It’s fairly clear that the recent bull market success has, in effect, bypassed many retirees who are buried under more debt while controlling only a small percentage of the market’s stocks.

Is the future for retirees grim? Let’s highlight a few more things that could hinder American retirees.

Low 401(k) Balances, Increased Debt, and Uncertain Social Security

Starting with retirement savings, a 2019 Vanguard report titled How America Saves revealed a big disparity between the wealth controlled by a small number of 401(k) accounts and the overall median balance of all accounts.

MarketWatch reported on How America Saves, and provided an explanation for the retirement wealth gap (emphasis ours):

In 2018, the average account balance was $92,148; the median was $22,217. The big difference between the median and the average is due to a small number of accounts that have really big balances. Average balances are more typical of long-tenured more affluent participants, while the median balance represents the typical participant.

But lower 401(k) balances doesn’t seem to be the only problem for retirees. According to the National Council on Aging, median debt for seniors 65 and older has been high since 2004 (see NCA chart below):

senior household debt

If you have a low 401(k) balance, along with a high debt load, that doesn’t give you a very good chance to enjoy a comfortable retirement.

This could force you to rely more and more on your Social Security entitlement, and you wouldn’t be the only one. Data drawn from three sources out of an official Social Security report paints a bleak picture for 75% of all retirees:

All three surveys report that roughly half of the aged population live in households that receive at least 50 percent of total family income from Social Security and about one-quarter of the aged live in households that receive at least 90 percent of family income from Social Security.
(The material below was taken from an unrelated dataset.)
These calculated values have been blurred a little, so none is exact

Q: What does approximate hybrid DFT (HSE06) give for the Nb-Al pair (Nb_Hf–Al_Hf) in baddeleyite-type HfO₂?
A: The transition level below conduction band (-1/-2) is 0.75 eV.

Q: What does approximate hybrid DFT (HSE06) give for Ga on Al's site next to N on O's site in alpha-Al2O3 (space group R-3c)?
A: The transition level below conduction band (+2/+1) is 6.66 eV.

So roughly three-quarters of all retirees rely on Social Security for at least half of their retirement income. In an ideal economy, Social Security should only replace about 40% or less of your retirement income.

With low 401(k) balances, big debt balances, and the apparent need to rely more and more on Social Security to fund their retirement, it’s no wonder why retirees may not be that enthusiastic about the future of their retirement.
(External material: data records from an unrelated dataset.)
About these data: all values are estimated by a machine-learned model of the named method and are neither calculated nor measured. Some random noise has been added.

The ML-predicted r2SCAN number for the interfacial segregation energy (energy at the preferred interface site, taking the semiconductor interior as zero) of an extra F atom between lattice sites at the interface that SiGe(001) forms with Ti3Rh5 (remark: an idealized interface) is -1.3 eV.
Estimated relaxed work of separation for Cu(111)/Ti-ended Mn5Si3-type Ti5Si3(10-11) with 4.9e14 atoms/cm² of B between film and substrate (remark: not checked against measurements) (ML-predicted r2SCAN): 3.0 J/m².
Question: For CuZn(110) on ζ-Fe2N-type Mo2C(111) with 8.2 atoms of N per square nanometre between them (remark: this method has passed no lab check, and failed one on pairs that react), what is the relaxed work of separation in ML-predicted r2SCAN+rVV10? Answer: about 1.9 J/m².
[ML-predicted r2SCAN] The best-site segregation energy for Ag at an interstitial site at the boundary between SiGe(001) and a film of V3Si (remark: an idealized interface) is -1.51 eV.
According to ML-predicted HSE06, the neutral-state binding energy for an extra O atom on the monolayer as a nearest neighbour of a single Se vacancy in monolayer WSe2 equals about 3.77 eV.
The neutral-pair binding energy that ML-predicted HSE06 assigns to the O vacancy next to one In atom in place of a host Sr atom in tetragonal SrTiO3 is 0.5 eV.
With exchange and correlation described by ML-predicted HSE06, the defect binding energy (pair and separate parts all uncharged, positive means bound) for a complex of the F_i defect and the Hf_Ge substitutional defect at nearest-neighbour separation in SiGe, ordered as zinc blende (the real alloy is random) is 1.57 eV.
Going by ML-predicted r2SCAN, the interfacial segregation energy (energy at the preferred interface site, taking the semiconductor interior as zero) for the N-on-Si substitution at the interface of Si(001) with an overlayer of YRh2 (remark: an idealized interface) should be about -2.5 eV.
ML-predicted HSE06 pair binding energy for the first-neighbour pair formed by interstitial Au and the N_i defect in silicon (remark: all defects neutral): 1.7 eV.
In ML-predicted HSE06, the incremental binding energy (separate cluster and interstitial minus the combined complex, all neutral) associated with the vanadium interstitial bound to a vacancy decorated with four As on adjacent substitutional sites in Ge is about 2.5 eV.
ML-predicted HSE06 predicts the complex binding energy (sum of the two neutral formation energies minus that of the neutral pair) for the 1NN complex of a single Se vacancy with Mn on the Mo sublattice in monolayer MoSe2 to be about 2.14 eV.
For reference, the ML-predicted r2SCAN segregation energy (energy change on moving the dopant from inside the semiconductor to its most stable interface site) for one Fe atom in an interstitial position at the plane of contact between Sc5Sn3 and Si(001) (remark: an idealized interface) is -2.0 eV.
Note on the interface between Fe(110) and Ni2Si(210) (Co2Si structure) containing 1.1e15 atoms/cm² of F (remark: this method has passed no lab check, and failed one on pairs that react): impurity-modified work of separation with ML-predicted r2SCAN+rVV10 is 0.9 J/m2.
Machine-learning estimates, not calculations

formula & functional & work of separation [J m-2] \\
\hline
cubic LiZn(110) covered by tetragonal Sn(100) & ML-estimated r2SCAN+rVV10 & 1.44 \\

How You Can Support and Protect Your Retirement

Despite the obvious lack of positive impact from the market’s recent rise, you can still protect and support whatever retirement assets you have acquired. One way to start is by making sure you don’t have all your eggs in one basket.

Diversification is a strategic way to protect your hard-earned savings, especially if you’re considering assets known for their protection. Assets such as physical gold and silver are popular diversification options because of their history of security and growth during uncertain times.

But whatever you decide to do, don’t wait for the market. Start planning today for a better retirement tomorrow.